Ms Mbuyi was an Evangelical Christian and was employed as a nursery worker. One of Mrs Mbuyi’s former colleagues was a lesbian and living in a civil partnership with another woman. There were several incidents and passing comments made by Ms Mbuyi to her colleague, including telling her colleague that homosexuality was a sin. This consequently led the employer to commence disciplinary proceedings against Ms Mbuyi. A disciplinary meeting was held with the main allegation being “alleged discriminatory conduct in regard to co-workers”, following which Ms Mbuyi was summarily dismissed. Although Ms Mbuyi did not have sufficient qualifying service to bring a claim for unfair dismissal, Ms Mbuyi brought a claim for direct and indirect discrimination on the grounds of her religious belief. She also brought a claim for harassment; however the tribunal found no evidence that the conduct was unwanted by the employee, who welcomed the opportunity to discuss her religious belief.
The employment tribunal found that Ms Mbuyi had been discriminated against both directly and indirectly, on the grounds of her religious belief that homosexuality is a sin. It was determined that this belief attracts the protection of the Equality Act 2010.
Although Ms Mbuyi did not have sufficient qualifying service to be eligible to bring a claim for unfair dismissal, the tribunal found that she was not treated fairly during the disciplinary process.

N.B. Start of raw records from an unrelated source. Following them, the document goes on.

We ran DFT (PBEsol) on Ta2O5 (C2/m) (uniaxially strained by +1.6% along [001]) and found that its calculated smallest direct gap is 3.319 eV. When unstrained Ta2O5 (Amm2) is measured, the band gap is 4.0 eV (powder, diffuse reflectance).
When Ge2H8N2 (P21/c) (under an applied pressure of 2 GPa) is calculated with DD-r2SCANH, the calculated smallest direct gap is 5.478 eV.
When Ga5N3As2 (C2) is calculated with DFT (PBEsol), the calculated smallest direct gap is 0.516 eV.
We ran HSE06 hybrid DFT on AgPb2GaS4 (Pmn21) and found that its calculated smallest direct gap is 2.122 eV.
compound	space group	method	Debye temperature (elastic) [K]
tetragonal NaIn3P2S2	No. 115	PBEsol	227.4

Computed values

1. trigonal silicon carbide (SiC) (space group P3m1, no. 156), ε_biax = +1.5% in the (10-10) plane: GFN1-xTB (tight binding) hole effective mass m_h* harmonically averaged over directions 0.902 m0, strain-induced change in total energy 7.023 meV/atom, mean biaxial stress (tension positive) 6.523 GPa [experiment: unstrained SiC (phase not stated): hole mass = 1 m_e (mean value)]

Specifically, she was not given the details of the allegations prior to the disciplinary hearing and was previously not warned that her actions could result in dismissal. There was no investigation and the dismissing officer was the same individual who had also conducted the appeal.
Whilst these procedural failings did not, on their own, make out a claim for discrimination, they contributed to an inference of discrimination in the absence of alternative explanation. The Tribunal held that Ms Mbuyi’s employer had made stereotypical assumptions about her Christian beliefs, which led it to interpret her words negatively and to assume that she was being offensive about homosexuals when there was no basis for that conclusion. Accordingly, the tribunal took the view that a prima facie case of discrimination had been made out. The burden of proof then shifted on to the employer to demonstrate that the decision to dismiss Ms Mbuyi, was not discriminatory. Ms Mbuyi’s employer could not offer an acceptable non-discriminatory explanation for the procedural failings and the Tribunal therefore concluded that the dismissal constituted direct discrimination on the grounds of religious belief. Furthermore, the tribunal found that Ms Mbuyi had been discriminated against indirectly as her dismissal was not proportionate in response to the nursery trying to achieve its aim of providing its service in a non-discriminatory way. The tribunal found that it was incumbent on the employees not to discuss such issues during work and that this should have been explained to them with a warning that any further conversation of that nature would lead to the disciplinary action (where dismissal may have been appropriate).
This case is a useful reminder that conflicting views and beliefs at work is burdened with many complications and whilst the employee may not have qualifying service to bring a claim for unfair dismissal, there is still nonetheless a need for careful enquiry in any potential disciplinary situation.